States like Kebbi State have begun to reap the gains of the Anchor Borrowers Programme (APB) initiated by CBN with the disbursement of a total sum of N4,936,321,400 to raise their capacity in farming activities. Accordingly, strategy for employment and a strategy for feeding Nigerians with rice and wheat is the main focus and Kebbi State intends to make sure that in one year they can show the world that they are serious.
At this time of foreign exchange scarcity, it is commendable to fashion out alternatives to the importation of these two products that have become some of the biggest consumers of foreign exchange. At a point, Nigeria was the largest importer of wheat from the United States. Even when we fell to third position in 2010/2011, we were still the most consistent customer of American wheat producers when we imported 3.5 million tons of wheat in the first quarter of that year. Nigeria is one of the largest importers of rice in the world. Therefore, while we applaud the government’s goal and its efforts, we cannot but entertain some fears.
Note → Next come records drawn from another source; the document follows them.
CaZrSeO₆ [P312, No. 149], biaxially strained by -1.6% in the (11-20) plane; GGA-PBEsol; computed band gap 1.99 eV
ScGa2AlN4 [Pm], at 4 GPa; DFT-LDA; computed band gap 2.96 eV
CoPt₁₂Rh₃ [P4/mmm, No. 123]; r²SCAN; computed band gap 0.00 eV
InGa5B2P8 [R3m]; SCAN+rVV10; computed band gap 0.30 eV
MgCd5ZnTe7 [R3m]; HSE; computed band gap 1.65 eV
TiVCSi [P-3m1, No. 164], uniaxial [0001] strain of -0.8%; HSE; computed band gap 0.00 eV
W₂Nb₂C₃ [C2/m, No. 12]; DFT-LDA; computed band gap 0.00 eV
Cs₂Sn₂O₅ [C2/m, No. 12]; GGA-PBEsol; computed band gap 1.46 eV
Cu₂ZnPbS₄ [Ama2, No. 40], fixed Cu₂ZnGeS₄ cell; SCAN+rVV10; computed band gap 0.00 eV
Nb₂Ti₃Mo₄ [P-3m1, No. 164]; HSE; computed band gap 0.00 eV
Föppl-structure LiO, uniaxial [1-100] strain of +1.5%; DD-r2SCANH; computed band gap 6.62 eV; vs lab value: unstrained LiO (P63/mmc): optical gap 3.0 eV (powder, 295 K, UV/Vis diffuse reflectance)
InAl₂GaP₃Sb [Imm2, No. 44]; HSE; computed band gap 1.23 eV
Rb₃KCu₂Sb₂ [Pm, No. 6], uniaxial [100] strain of -3.6%; HSE; computed band gap 1.76 eV
WAl₃ [I4/mmm, No. 139]; HSEsol; computed band gap 0.00 eV
CsCrS₂O₈ [P-3, No. 147]; WC; computed band gap 2.07 eV
Pb₂CdS₂Se [Immm, No. 71]; RS-DDH; computed band gap 0.81 eV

There has always been a disconnect in this country between laudable policies and their implementation. Our archives are laden with once celebrated but long forgotten policies. Making state governors the fulcrum of the committee could become a problem because they have more than enough on their plates already.
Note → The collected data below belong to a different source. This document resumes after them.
Calculated properties

r2SCAN+rVV10 predicts that diamond(100)(2×1) + 4.0 F/nm², adsorbed on the bare symmetric-dimer surface (in-plane supercell area: 1.01 nm2) (remark: from a provisional projection; r2SCAN+rVV10's magnetism here may be an artefact) has an average back-bond ICOHP to C before surface modification (bonds that stay intact, surface C that receives 1 added F) of -12.84 eV and a ⟨ICOHP⟩ of intact C–C backbonds, after modification, surface C with 1 added F of -10.37 eV.

transition-state theory on r2SCAN+rVV10 predicts that the reaction O-H* + Hf(NMe2)4 → O-Hf(NMe2)3* + HNMe2 (Hf(NMe2)4 = tetrakis(dimethylamido)hafnium) at a full inhibitor layer of butylphosphonic acid (bound by BuPO3H2 + OH* → PC4H10O3* + H2O; 4.5 per nm²), less one molecule per cell, on hydroxylated m-ZrO2(-111) slab carrying 4.5 bridging OH per nm² (1.33 nm² surface unit cell, gas-phase pressure of 10 Pa) (remark: not checked against measurements; a higher saddle may lie on the way; an unconfirmed saddle; the reference layer relaxed to a lower form; the separated products may be too high; with estimated vibrations) has a base-10 logarithm of the per-site net rate in s⁻¹ at 150 °C, assuming no competing reactions of -18.4, a base-10 logarithm of the per-site net rate in s⁻¹ at 250 °C, assuming no competing reactions of -16.4 and a base-10 logarithm of the per-site net rate in s⁻¹ at 350 °C, assuming no competing reactions of -15.1.

r2SCAN ΔSCF on r2SCAN+rVV10 geometries predicts that a surface Ta atom (bonded to 5 N, and to Cl of the adsorbate; 0.5 Å below the adsorbate-free surface's top heavy atom) beside reacted SiMe3Cl (split into C3H9Si (on Ta) and Cl (on Ta)) on clean, distorted cubic TaN(100) surface (surface coverage 0.65 nm⁻²) (remark: its lab check passed, but had no case like this; the thin slab distorts; the surface is metastable, as it has a lower form; the slab is probably too thin, so it may be 0.4 eV off; other products may be lower) has a XPS chemical shift of Ta 4f7/2 from the substrate component of 0.03 eV, an initial-state term of ΔEB(Ta 4f7/2) relative to the substrate line of -0.05 eV and a Ta 4f7/2 core-level shift from the substrate line (final-state part only) of 0.08 eV.

r2SCAN on HSE06 geometries gives a substitutional N impurity at the O site neighboring a substitutional N impurity at the O site (NO–NO) in β-gallium oxide (charge +1, spin 1/2, on the O site with 3 Ga at a mean 1.87 Å and the O site with 3 Ga at a mean 1.87 Å, about C2h symmetry, nucleus: N with 1 N at 1.37 Å and 3 Ga at 1.97 to 2.30 Å, part of the defect and with the most spin, mean of 2 alike) (remark: this charge is never the stable one; in a test radical the isotropic part was over 25% off the all-electron value) an isotropic ¹⁴N hfcc of 26.2 MHz and a dipolar hyperfine coupling T of ¹⁴N (A∥ = A_iso + 2T) of 19.7 MHz.

r2SCAN + a Boltzmann size-effect model predicts that Li2AgAl (space group F-43m) ((111) top surface, current in that plane and perpendicular to [10-1], single crystal with fully diffuse surfaces) (remark: not checked against measurements; its bulk resistivity comes from a calculation that missed its lab check) has a resistivity of a 5 nm wide square wire at 295 K of 23.4 uOhm cm, a resistivity of a 10 nm wide square wire at 295 K of 14.9 uOhm cm and a resistivity of a 20 nm wide square wire at 295 K of 10.6 uOhm cm.

optB88-vdW//rev-vdW-DF2 predicts that the (101) surface of nickel monosilicide (NiSi) (space group Pnma, orthorhombic) (outer planes as cut: Ni/Ni/Ni/Ni at depths of 0.0/0.1/1.4/1.5 Å, axes: 5.2 × 3.4 × 5.6 Å) (remark: not checked against measurements) has a surface formation energy (at mid-range chemical potentials) of 3.3 J/m2.

r2SCAN gives Mn impurity at the bcc-Mo Σ11(113)[1-10] STGB (solute on the roomiest Mo site, 0.99 nm² of boundary per solute atom) (remark: this method missed its lab check) an energy change on moving the solute from a substitutional site in bulk Mo to the segregation site of -0.48 eV.

scalar-relativistic CCSD(T) predicts that the Ca + Kr system (two neutral atoms in free space) (unrestricted formalism, lowest electronic state obtained) (remark: less sure, as one determinant describes the pair poorly; unlike r2SCAN's) has a net number of unpaired electrons at 1.1 Å of 2.

ωB97M-V//ωB97X-D3(BJ) gives the gas-phase dissociation Cu(NMe2)2⁺ → Cu(NMe2)⁺ + NMe2 (remark: not checked against measurements; the double hybrid and the other functionals disagree; a ground state's spin is unsure; spin-contaminated; a structure keeps a stray imaginary mode) a dissociation energy at 0 K of 2.74 eV.

PBEsol predicts that Mg/Sb co-substituted anatase TiO2 with 1 Mg and 2 Sb on the Ti sublattice per 8 f.u. (lowest-energy arrangement identified, zero stress, space group P2, ideal anatase setting with a ≤ b, monodomain, clamped (constant-strain) response at 0 K) (remark: the same calculation in r2SCAN+rVV10 missed its lab check) has an average static permittivity ⟨εs⟩ of 27.4, a static κ along the a axis of 32.6, a static permittivity εb of 32.6 and a static dielectric tensor component εcc of 17.1.

ωB97M-V/SMD//B3LYP-D4 with no outer waters predicts that the aqueous conversion of [Ru(C6H5O)(H2O)5]²⁺ (octahedral, doublet, ligand bound by 1 phenolic O) to [Ru(C6H6O)(OH)(H2O)4]²⁺ (octahedral, doublet, ligand bound by 1 phenolic OH) (balanced by liquid water; ligand, in any protonation state: phenolate) (remark: not checked against measurements) has a ΔG⦵ at 25 °C of 31.1 kJ/mol.

HSE06 on r2SCAN geometries gives an O atom (bonded to 4 Zn at 1.95 to 2.10 Å) in amorphous In-Zn mixed oxide with a molar In-to-Zn ratio of 1:3 (pristine, quenched model 4) (remark: such values missed their lab check; a learned potential made the glass) an oxygen-17 quadrupolar coupling C_Q of 1.55 MHz.

LAK on r2SCAN geometries predicts that an H atom (neighbours Zn at 1.76 Å (which has 3 O), In at 1.89 Å (4 O); nearest O at 2.76 and 2.82 Å) at an O vacancy holding one H (charge +1; as H on metal; the missing O was bonded to 2 In, 1 Ga and 1 Zn; nearest metals In at 2.0 Å, Zn at 2.1 Å, Ga at 2.2 Å, In at 2.8 Å and Zn at 3.2 Å) in a-InGaZnO4 (remark: such values missed their lab check, which had only other elements; a learned potential made the glass) has a quadrupolar coupling C_Q(²H) of 0.048 MHz and a quadrupole asymmetry parameter η of 0.49.

ωB97M-V/C-PCM//B3LYP-D4 predicts that the reaction of the OH⁻ anion with SiF3–OSiH3 (model compound for SiO2) that cleaves the Si–O linkage in water (associative pathway, 3 additional explicit waters, etchant concentration 1 mol/L) (remark: this method missed its lab check) has a ΔG(TS4) vs. separated reactants (Si–O cleavage, 25 °C) of -35.8 kJ/mol and a Gibbs free energy of the product complex relative to the separated reactants at 25 °C of -72.3 kJ/mol.

DLPNO-CCSD(T)/CBS//B3LYP-D4 plus ωB97M-V/SMD solvation gives the aqueous cleavage of the Si-N bond of SiCl(OH)2-NHSiH3 (a cluster model of nitride with leftover Cl) by water (+3 explicit H2O, pure H2O, associative) (remark: this method missed its lab check; ωB97M-V's Si-N barriers are far below those from measured etch rates) an activation free energy at 25 °C (largest rise from the reactants or any earlier minimum) of 66.6 kJ/mol and a log10 of the pseudo-first-order Eyring rate constant per bond in s⁻¹ at 25 °C in pure water of 1.1.

transition-state theory on ωB97M-V//PBE0-D3(BJ) predicts that the gas-phase reaction Ru(iPr-amd)2(CO)2 + NH3 → Ru(NH2)(iPr-amd)(CO)2 + HiPr-amd (iPr-amd: N,N'-diisopropylacetamidinato) (remark: not checked against measurements; the saddle lies below the separated products; the barrier from the reactants' complex may be much higher) has a log10 of the rate per molecule in s⁻¹ at a co-reactant partial pressure of 100 Pa and 200 °C of -4.7, a log10 of the rate per molecule in s⁻¹ at a co-reactant partial pressure of 100 Pa and 300 °C of -2.0 and a log10 of the rate per molecule in s⁻¹ at a co-reactant partial pressure of 100 Pa and 400 °C of -0.1.

rev-vdW-DF2 predicts that a single N_Al defect in the first atomic layer of RuAl(110) (Al/Ru termination) (off-site relaxation of N) (remark: metastable, as the impurity lies lower away from the site) has a N height above the topmost atoms of the clean surface of -0.05 Å, an off-center displacement of N of 1.30 Å, a distance from the nitrogen atom to its nearest ruthenium neighbor of 1.92 Å, a distance from the nitrogen atom to its nearest aluminum neighbor of 1.99 Å, a net Bader charge of N of -1.17 e and a greatest distance moved by a host atom of 0.32 Å.

G0W0@r2SCAN + r2SCAN relaxation energies gives a substitutional As impurity at the Hf site (AsHf) in m-hafnium oxide (remark: the host's gap may be too narrow; not converged with the cell's size; not checked against measurements) a transition level ε(+1/-1) measured from the VBM of 2.31 eV.

PBEsol ΔSCF on r2SCAN+rVV10 geometries gives an N atom (in C9H17N2Zr; bonded to 2 C and Zr; one of 2 alike) of the adsorbed product of the step O-H* + ZrCp(NMe2)3 → O-Zr(C5H5)(NMe2)2* + HNMe2 on hydroxylated α-Al2O3(0001) slab carrying 15.3 bridging OH groups per square nanometer of surface (surface coverage 0.73 nm⁻²) (remark: not checked against measurements; the product may have lower forms) a ΔBE(N 1s) relative to N bound to 2 C and Zr in CpZr(NMe2)3 vapor of -1.72 eV.

transition-state theory on PBE0-D3(BJ) gives the gas-phase reaction Zn(acac)2 + HF → ZnF(acac) + Hacac (acac: acetylacetonato) (remark: not checked against measurements; the saddle lies below the separated products; the barrier from the reactants' complex may be much higher) a log10 of the rate per molecule in s⁻¹ at a co-reactant partial pressure of 100 Pa and 200 °C of 2.7, a log10 of the rate per molecule in s⁻¹ at a co-reactant partial pressure of 100 Pa and 300 °C of 2.8 and a log10 of the rate per molecule in s⁻¹ at a co-reactant partial pressure of 100 Pa and 400 °C of 2.8.

HSE06 predicts that an H at an O vacancy site in amorphous In Zn oxide with In and Zn in the atomic ratio 2:1 (4-In environment, 3-site mean) (remark: a learned potential made the glass; not checked against measurements; in r2SCAN it would probably ionise first at some sites) has a minimum one-step diffusion barrier for H hopping between metal neighbors in the +1 charge state of 1.02 eV.

ωB97M-V/SMD//B3LYP-D4 predicts that the aqueous cleavage of the Si-N bond of Si(OPO(OH)2)(OH)2-NHSiH3 (a cluster model of nitride in phosphoric acid) by water (helped by H3PO4) (associative pathway, 3 additional explicit waters, etchant concentration 1 mol/L) (remark: this method missed its lab check; the change with temperature is unreliable; ωB97M-V's Si-N barriers are far below those from measured etch rates) has an activation free energy at 80 °C (largest rise from the reactants or any earlier minimum) of 29.9 kJ/mol, a log10 of the Eyring rate constant per bond (s⁻¹) at 80 °C and 1 M etchant of 8.4, an activation free energy at 160 °C (largest rise from the reactants or any earlier minimum) of 49.0 kJ/mol and a log10 of the Eyring rate constant per bond (s⁻¹) at 160 °C and 1 M etchant of 7.0.

r2SCAN gives a free-standing 1.07 nm thick (001) film of titanium disilicide (TiSi2) (space group Fddd, orthorhombic) (short axis a, long axis c, 5 layers of atoms, ordered O adsorption on the top surface only, areal density 5.1 at./nm², temperature 300 K, transport direction [1-10]) (remark: not checked against measurements) a ballistic electrical conductance per unit transverse length of 5.32 G₀/nm, an area-specific ballistic conductance G_bal/A of 0.387 ×10¹⁵ S/m², a (G_bal/A)/(G_bal/A)_bulk of 0.622 and an electrical conductivity normalized to the bulk value for the same constant relaxation time of 0.337.

ωB97X-D3(BJ) gives gaseous Rh(OMe)⁻ (doublet, anion of: methoxorhodium) (remark: a ground state's spin is unsure) an E_ZPE of 1.074 eV, a lowest harmonic frequency of 132 cm^-1 and a highest normal-mode frequency (harmonic) of 2908 cm^-1.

A National Task Force to drive the production of wheat and rice was recently inaugurated in Abuja with Kebbi State Governor Abubakar Atiku Bagudu as its chairman. His state, Kebbi, is expected to play a pivotal role in the program along with Kano and Ebonyi States. Other committee members include Kano State Governor, Dr. Abdullahi Ganduje, Ebonyi State Governor David Umahi, Minister of State for Agriculture, President of Wheat Farmers Association of Nigeria and President of Rice Farmers Association of Nigeria.
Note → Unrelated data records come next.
Within Stillinger-Weber (force field), HgZn2S2Se in Imm2, No. 44 is found to have a shear modulus (Hill average) of 23.36 GPa, a Young's modulus (Hill average) of 63.32 GPa, a Poisson's ratio (Hill average) of 0.355, a longitudinal speed of sound in a polycrystal of 4.216 km/s, a transverse speed of sound in a polycrystal of 1.998 km/s and an elastic Debye temperature of 237.3 K.

TiCo2Al2 in I4/mmm, No. 139 (2 GPa) was studied in PBEsol, where its magnetic moment equals 0.51 μB per atom.

Al6P2As3Sb in P-4m2, No. 115 was studied in AK13 (remark: doubtful), where its hole mass (harmonic mean over directions) equals 0.501 m_e.

Within PBEsol, Zr2TiZn in P4/mmm, No. 123 is found to have an elastic Debye temperature of 310.1 K.

Sc2InSbTe6 in Cm was studied in r²SCAN+D3(BJ), where its mean distance from the Sc site to its 6 nearest neighbours equals 2.952 Å.

Within PBEsol, LaCu2InO4 in P-3m1, No. 164 (under biaxial strain of +1.5% in the (0001) plane) (remark: without LO-TO splitting) is found to have a highest zone-center phonon of 701 cm⁻¹.

Within r2SCAN, SrZn3Ag2 in P6/mmm, No. 191 (in the unit cell of SrAu3Ag2) is found to have a resistivity from phonons at 300 K (in the basal plane) of 23.86 μΩ cm, a resistivity from phonons at 300 K (along c) of 14.17 μΩ cm, an electron-phonon coupling constant λ of 0.696 and an electrons' mean free path at 300 K of 6.441 nm.

Within PBEsol, BaCa2Sb2 in P-3m1, No. 164 is found to have a hole mass (harmonic mean over directions) of 0.492 m_e, a shear modulus (Hill average) of 17.44 GPa, a Young's modulus (Hill average) of 44.28 GPa, an elastic constant C11 of 56.02 GPa and an elastic constant C12 of 25.76 GPa.

Sr2Ni2Si5Ge in Amm2, No. 38 (2 GPa) was studied in r2SCAN, where its longest distance from Si to its first shell of neighbours equals 2.537 Å and its change in volume equals -2.030 %.

Within HISS, YSc2Al6 in P6/mmm, No. 191 is found to have a computed band gap of 0.00 eV.

Within r2SCAN, In2GaAs3 in P3m1, No. 156 (remark: doubtful: the gap is so narrow that the bands may be crossed or inverted) is found to have a computed smallest direct gap of 0.048 eV.

In2Ga3P4Sb in Cm, No. 8 was studied in GW (G0W0 from r²SCAN), where its computed band gap equals 1.41 eV.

At the committee’s inauguration, Vice President Yemi Osinbajo said that the move was necessary to consolidate government’s diversification policy. “What we are trying to achieve is to make agriculture our mainstay and we are trying to evolve a strategy for the economy.
He noted that rice and wheat is our main focus and we intend to make sure that in one year we can show the world that we are serious.” The committee is mandated to fix production targets for rice and wheat among the states taking part in the programme. It will also determine the scope, markets and government’s commitments necessary for success. Also listed among the terms of reference is the removal of deficiencies in the value chain and facilitating farmers’ access to support facilities such as CBN’s Anchor Borrowers’ Programme.
In this goal, we must take serious note of the country’s climate. While rice is a tropical crop and almost all states in Nigeria can produce it, same cannot be said of wheat which needs low temperature, a lot of water, a lot of fertiliser, a lot of pesticides and many other difficult requirements. It is well to recall that in the late 1980s, President Ibrahim Babangida’s military regime introduced the Accelerated Wheat Production Programme to wean Nigeria off massive wheat imports as part of the Structural Adjustment Program (SAP). The program later failed and was abandoned.
This is not to say that we shouldn’t try again because of past failures. We must however learn from previous mistakes and not to commit them again. The Bagudu Task Force should set realizable targets and eschew over ambition. Nigeria could establish a competitive edge in rice production, being a tropical crop but we may have to restrict rice imports while we pursue our production targets. We must also straighten out some of the policy ironies of the Jonathan regime, including allowing rice millers to import husky brown rice at a concessionary duty, only for them to turn around and import fully polished rice. The Nigeria Customs Service is still trying to recover 21 billion naira in unpaid duty from the rice importers that exceeded their quotas.